What you should do:
You are asked to filter the data below and copy every line holding "oriented".
━━ Data to examine
Computed values

Calculations on Ag5Se3 [C2/m, no. 12] with r²SCAN yield a magnetic moment of 0.0 μB/atom.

Simulation summary

compound; space group; case; method; result
TlCu3O2; P-3m1; -; r²SCAN+rVV10; "crystallographic density Dx 7.79 g/cm3; atomization energy per atom 3.91 eV per atom"
orthorhombic germanium(II) sulfide (100) surface; -; -; r²SCAN+rVV10; surface formation energy 0.25 J/m^2
Si: the Si(001) surface with 1 Al and 2 O added, structure 8b07bf; -; -; r2SCAN meta-GGA; E − E_start -2.42 eV
Pb2LaF7; C2/m; no spin; r2SCAN meta-GGA; crystallographic density Dx 6.97 g/cm3
Na2MoO4; I-42d; -; r2SCAN meta-GGA; "self-trapping energy of the electron polaron 0.98 eV; electron polaron level below the CBM 2.39 eV; energy level below the CBM of an electron self-trapped on Mo 2.39 eV"
tantalum vanadium oxide (TaVO5); Pnma, no. 62; -; r2SCAN meta-GGA; "crystallographic density Dx 4.50 g/cm3; E_compound − E_competing phases -39 meV atom⁻¹; atomization energy per atom 6.67 eV per atom"
lead zirconium molybdenum sulfide (PbZrMo2S6); P63/m, no. 176; -; r2SCAN meta-GGA; "crystallographic density Dx 5.18 g/cm3; atomization energy per atom 4.85 eV per atom"
Pd2CuAg5 intermetallic; I4mm, no. 107; -; HSE06 hybrid DFT; theoretical band-gap energy 0.00 eV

Simulation summary

Formula & Symmetry & Method & B_0 [GPa] \\
\hline
BaLa4Y3Sb3Te5 & #123 & r²SCAN+rVV10 & 56 \\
PBEsol predicts that orthorhombic Sn2SiGeO8 [Cmmm, #65] (at a pressure of 8 GPa) has a computed band gap of 1.81 eV. PBE gives trigonal Pb2SnSe2Te [P3m1, #156] (at a pressure of 1.5 GPa) a computed band gap of 0.20 eV. PBE gives SnSiGe2 [P-4m2] (-3% uniaxial strain along [100]) a computed band gap of 0.00 eV. WC predicts that orthorhombic HfZrTi2O8 [Cmm2, #35] has a computed band gap of 2.35 eV. r2SCAN predicts that rhombohedral AuFeOS [R3m, #160] (under biaxial strain of -1.2% in the (0001) plane) has a computed band gap of 0.00 eV. PBE predicts that BaCo2As2 [I4/mmm] (+3% biaxial strain in the (001) plane) has a computed band gap of 0.00 eV. Experimentally, unstrained BaCo2As2 (I4/mmm) has a band gap of 0 eV (metallic, no gap). PBEsol+D3 gives In2PBr [R3m] a computed band gap of 1.07 eV. LDA (VWN) predicts that tetragonal SnGe [I-4m2, #119] (under biaxial strain of +1% in the (110) plane) has a computed band gap of 0.00 eV. PBEsol gives a sheet of ZrS2 (+4% uniaxial strain along a shortest lattice vector) a computed band gap of 1.21 eV. LDA predicts that chalcopyrite CuGaSe2 (under biaxial strain of -1.5% in the (001) plane) has a computed band gap of 0.22 eV. Experimentally, unstrained CuGaSe2 (chalcopyrite, I-42d) has a band gap of 1.7 eV (direct). PBE predicts that tetragonal Fe2PtPd [P4/mmm, #123] (spin-restricted) has a computed band gap of 0.00 eV. PBE gives Hf3CN [R-3] a computed band gap of 0.00 eV.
DFT results

## Ba2Li2CS (P-6m2, No. 187), (11-20)-oriented surface, 6.2 Å thick film
r²SCAN results
E_vac − E_VBM: 2.4 eV

## WSnS2Se2 (P3m1, No. 156), W-site vanadium, substituted fraction x = 1/4
PET-OMAD-S (machine-learned potential) results
remark: doubtful: it includes the strain energy of another functional's geometry
substitution energy E_sub: -0.5 eV

## TiWGe2Si2 (F222, No. 22), (110)-oriented surface, 8.2 Å thick film
GGA-PBE results
electronic DOS in a window of about ±0.2 eV centered on the Fermi energy: 0.578 states/eV per atom

## scheelite-type SrMoO4
r²SCAN results
formation energy per atom: -2.8 eV atom⁻¹
experimental value: formation enthalpy -370.3 kcal/mol (298 K)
━━━━
Solution to this task:
## Ba2Li2CS (P-6m2, No. 187), (11-20)-oriented surface, 6.2 Å thick film
## TiWGe2Si2 (F222, No. 22), (110)-oriented surface, 8.2 Å thick film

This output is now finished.